Court reporting plans could threaten children’s privacy

Vulnerable children’s privacy will be put at risk by government plans to relax media reporting of family courts, according to a critical Oxford University report.

The Children, Schools and Families Bill, which is awaiting its second reading in Parliament, plans to allow the media to report details of individual cases and name expert witnesses.

Although the bill pledges to keep children’s identities secret, the Nuffield Foundation-funded briefing paper The Media and the Family Courts – Key Information and Questions about the Children, Schools and Families Bill, says that the bill “lacks sufficient clarity” surrounding privacy.

Report co-author Robert George says: “Under these changes we could see very personal details of vulnerable children and adults published in local and national newspapers and online.

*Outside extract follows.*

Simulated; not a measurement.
{"series": "Adatoms on two layers of pseudomorphic Pd on Ru(0001)", "what_changes": "the adatom", "about": "These values are gathered from the members' own records, and the series may have further members that aren't given here. A pair of members is compared in the methods that have both. The methods disagree on it if two put it in opposite orders, each by more than any stated margin, and it's otherwise too close to tell if one is within that margin. Signs are counted likewise. A percentage is null where the mean size is within the margin. Agreement between methods doesn't show that they're right.", "quantities": [{"quantity": "barrier for hopping, in the easiest direction, in eV", "methods_and_checks": ["Plane-wave PAW in the DFT code. Sites and paths were searched on a learned potential that was corrected to each member's first method, and were converged in every semilocal one, while any hybrid's values are single points. A barrier for hopping is the highest saddle on the lowest route that was found from the adatom's lowest site to a copy of it, less that site's energy. On flat faces, mostly of metals, r²SCAN+rVV10's barriers have a median error of 28% against 84 measurements, which misses our mark of 20%. No strained, capped, alloyed or partly covered metal was among them."], "members": [{"member": "Cu", "r²SCAN+rVV10": 0.109, "PBEsol": 0.112, "RPBE": 0.09}, {"member": "Mo", "note": "Its own record lists a doubt.", "r²SCAN+rVV10": 0.106, "PBEsol": 0.059, "RPBE": 0.065}, {"member": "Ru", "r²SCAN+rVV10": 0.085, "PBEsol": 0.097, "RPBE": 0.074}, {"member": "Pd", "r²SCAN+rVV10": 0.111, "PBEsol": 0.114, "RPBE": 0.091}], "agreement": {"margin": 0.02, "all methods": {"on_each_member's_sign": {"agree": 4, "disagree": 0}, "on_each_pair's_order": {"agree": 0, "disagree": 1, "too_close_to_tell": 5}}, "PBEsol against r²SCAN+rVV10": {"on_each_member's_sign": {"agree": 4, "disagree": 0}, "on_each_pair's_order": {"agree": 0, "disagree": 1, "too_close_to_tell": 5}, "mean_difference": -0.00725, "mean_absolute_difference_as_percent_of_the_mean_size": 15.8, "mean_absolute_difference_in_changes_between_members_as_percent_of_their_mean_size": null}, "RPBE against r²SCAN+rVV10": {"on_each_member's_sign": {"agree": 4, "disagree": 0}, "on_each_pair's_order": {"agree": 0, "disagree": 0, "too_close_to_tell": 6}, "mean_difference": -0.0228, "mean_absolute_difference_as_percent_of_the_mean_size": 22.1, "mean_absolute_difference_in_changes_between_members_as_percent_of_their_mean_size": null}}}, {"quantity": "adsorption energy, in eV", "methods_and_checks": ["Plane-wave PAW in the DFT code. Sites and paths were searched on a learned potential that was corrected to each member's first method, and were converged in every semilocal one, while any hybrid's values are single points. An adsorption energy is from the clean slab and the free atom, and is negative where the atom binds. Against 26 measured adsorption energies of metal atoms, nearly all on metals, r²SCAN+rVV10's median error is 26% (0.53 eV; always guessing the measured median gives 15%), and it binds too strongly in 21. That misses our mark of 10%."], "members": [{"member": "Cu", "r²SCAN+rVV10": -3.261, "PBEsol": -3.197, "RPBE": -2.366}, {"member": "Mo", "note": "Its own record lists a doubt.", "r²SCAN+rVV10": -3.346, "PBEsol": -4.028, "RPBE": -2.853}, {"member": "Ru", "r²SCAN+rVV10": -3.989, "PBEsol": -4.457, "RPBE": -3.212}, {"member": "Pd", "r²SCAN+rVV10": -3.205, "PBEsol": -3.152, "RPBE": -2.158}], "agreement": {"margin": 0.02, "all methods": {"on_each_member's_sign": {"agree": 4, "disagree": 0}, "on_each_pair's_order": {"agree": 6, "disagree": 0}}, "PBEsol against r²SCAN+rVV10": {"on_each_member's_sign": {"agree": 4, "disagree": 0}, "on_each_pair's_order": {"agree": 6, "disagree": 0}, "mean_difference": -0.258, "mean_absolute_difference_as_percent_of_the_mean_size": 9.2, "mean_absolute_difference_in_changes_between_members_as_percent_of_their_mean_size": 113.2}, "RPBE against r²SCAN+rVV10": {"on_each_member's_sign": {"agree": 4, "disagree": 0}, "on_each_pair's_order": {"agree": 6, "disagree": 0}, "mean_difference": 0.803, "mean_absolute_difference_as_percent_of_the_mean_size": 23.3, "mean_absolute_difference_in_changes_between_members_as_percent_of_their_mean_size": 73.0}}}]}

“Journalists will not be able to name children and families, but that will not necessarily prevent them from being identified.”

The report also urges the government to consider alternative ways of opening up family courts to greater public scrutiny. This includes waiting for the findings of a pilot launched this year to make anonymised family court judgements readily available to the public.

A Ministry of Justice spokesman said that the bill and the anonymised judgements pilot “address different policy goals”.

He added: “The information pilots provide easily accessible anonymised records of decisions made in family court cases, which will be available for the public, media and parties to view. Allowing greater reporting of family cases where a media representative is in attendance will allow the media to scrutinise court processes on the public’s behalf in the interests of transparency and public accountability.”